# [Task instructions]
1. Using the email about quotation marks in XeTeX, explain in one or two sentences why typing `` in latex produces upturned double quotes.
2. According to the email about quotation marks in XeTeX, which command should be used to apply the tex-text mapping to all fonts?

# [Text for analysis]
[XeTeX] Whoever said quotation-marks are unimportant?

Lillie Bennett lillie.bennett at gmail.com
Mon Jul 28 04:34:29 CEST 2008


We Americans traditionally used the single quote which is actually 
called an apostrophe to show third person possession: This is Lillie's 
XeTeX installation. The single next to the 1 on the keyboard, I think, 
is called a prime used in math until they put it on the computer 
keyboard. Then Donald Knuth and others capitalized on it to select the 
attractive typesetting character for lead single & double quotes.

Lillie


Bruno Voisin wrote:
> Le 27 juil. 08 à 19:10, Wilfred van Rooijen a écrit :
>
>   
>> When using latex, I can make 'upturned double quotes' by typing ``.  
>> Latex reads this as a 'special sequence' and puts the upturned  
>> double quotes. If I do the same in xetex, I don't get the upturned  
>> double quotes. How can I get the upturned double quotes in xetex, I  
>> don't see it on my keyboard.
>>     
>
> When calling a font with fontspec use [Mapping=tex-text], or for all  
> fonts use \defaultfontfeatures{Mapping=tex-text}.
>
>   
>> As a related matter, in English (if I'm not mistaken), a quote is  
>> opened with the 'upturned double quote' and closed by the normal  
>> double quotes.

# [Extracted material]
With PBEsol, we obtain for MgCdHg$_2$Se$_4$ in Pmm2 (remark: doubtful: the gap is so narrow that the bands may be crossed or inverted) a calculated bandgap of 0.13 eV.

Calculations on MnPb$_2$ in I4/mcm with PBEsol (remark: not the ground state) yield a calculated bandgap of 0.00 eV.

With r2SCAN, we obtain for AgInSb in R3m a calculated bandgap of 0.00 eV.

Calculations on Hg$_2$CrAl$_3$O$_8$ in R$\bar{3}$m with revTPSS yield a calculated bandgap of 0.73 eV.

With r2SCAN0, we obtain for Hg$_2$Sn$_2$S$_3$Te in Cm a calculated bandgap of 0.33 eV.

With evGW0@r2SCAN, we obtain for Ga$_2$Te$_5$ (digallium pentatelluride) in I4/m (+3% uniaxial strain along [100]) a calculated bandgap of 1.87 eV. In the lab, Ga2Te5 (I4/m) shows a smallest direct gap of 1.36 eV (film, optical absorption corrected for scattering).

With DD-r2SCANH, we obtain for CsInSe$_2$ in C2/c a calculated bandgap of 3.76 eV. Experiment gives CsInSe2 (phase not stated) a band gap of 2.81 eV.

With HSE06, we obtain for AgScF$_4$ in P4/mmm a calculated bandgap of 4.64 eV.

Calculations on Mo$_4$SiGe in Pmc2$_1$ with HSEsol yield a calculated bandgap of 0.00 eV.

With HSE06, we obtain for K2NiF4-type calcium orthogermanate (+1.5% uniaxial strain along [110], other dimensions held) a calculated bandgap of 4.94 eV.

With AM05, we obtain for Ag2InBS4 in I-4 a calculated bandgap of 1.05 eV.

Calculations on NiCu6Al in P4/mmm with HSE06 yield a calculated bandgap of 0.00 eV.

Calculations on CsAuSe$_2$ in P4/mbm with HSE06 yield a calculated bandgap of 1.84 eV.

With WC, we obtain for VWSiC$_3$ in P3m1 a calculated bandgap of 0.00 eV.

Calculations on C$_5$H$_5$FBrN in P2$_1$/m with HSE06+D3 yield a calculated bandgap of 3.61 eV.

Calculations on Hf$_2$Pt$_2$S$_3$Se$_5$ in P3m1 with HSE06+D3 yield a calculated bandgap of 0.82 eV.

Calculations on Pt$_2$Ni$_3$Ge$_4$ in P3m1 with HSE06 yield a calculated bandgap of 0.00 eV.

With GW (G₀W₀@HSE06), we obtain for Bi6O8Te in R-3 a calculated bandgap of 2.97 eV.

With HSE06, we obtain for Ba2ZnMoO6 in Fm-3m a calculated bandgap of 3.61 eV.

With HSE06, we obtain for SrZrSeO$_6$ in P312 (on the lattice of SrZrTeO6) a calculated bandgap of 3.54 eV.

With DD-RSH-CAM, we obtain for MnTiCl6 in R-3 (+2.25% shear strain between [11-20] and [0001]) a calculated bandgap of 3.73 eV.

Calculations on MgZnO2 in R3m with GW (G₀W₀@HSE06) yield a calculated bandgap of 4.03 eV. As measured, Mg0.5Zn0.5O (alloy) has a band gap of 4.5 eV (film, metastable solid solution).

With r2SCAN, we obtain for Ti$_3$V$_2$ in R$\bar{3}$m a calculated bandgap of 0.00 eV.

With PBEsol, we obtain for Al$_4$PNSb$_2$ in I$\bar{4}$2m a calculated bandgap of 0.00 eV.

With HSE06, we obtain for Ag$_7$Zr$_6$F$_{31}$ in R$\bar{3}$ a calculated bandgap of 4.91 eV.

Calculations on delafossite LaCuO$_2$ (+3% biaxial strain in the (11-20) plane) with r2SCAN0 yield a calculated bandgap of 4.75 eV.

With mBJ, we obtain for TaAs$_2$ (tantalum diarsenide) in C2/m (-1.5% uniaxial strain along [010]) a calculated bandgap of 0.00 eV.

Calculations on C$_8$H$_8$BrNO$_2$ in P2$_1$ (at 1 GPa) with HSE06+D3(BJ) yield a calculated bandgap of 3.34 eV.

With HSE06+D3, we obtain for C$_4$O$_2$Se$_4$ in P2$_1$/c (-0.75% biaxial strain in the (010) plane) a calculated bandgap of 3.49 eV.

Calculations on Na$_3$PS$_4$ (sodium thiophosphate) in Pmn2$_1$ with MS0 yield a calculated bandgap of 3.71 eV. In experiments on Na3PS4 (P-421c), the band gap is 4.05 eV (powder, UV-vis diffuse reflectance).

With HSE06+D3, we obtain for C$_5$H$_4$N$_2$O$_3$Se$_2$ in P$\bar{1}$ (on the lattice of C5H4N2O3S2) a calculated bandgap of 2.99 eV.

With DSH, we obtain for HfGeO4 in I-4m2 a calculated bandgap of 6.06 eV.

# [Solution list]
1. Latex reads the two typed characters as a "special sequence" and puts the upturned double quotes in the output.

2. \defaultfontfeatures{Mapping=tex-text}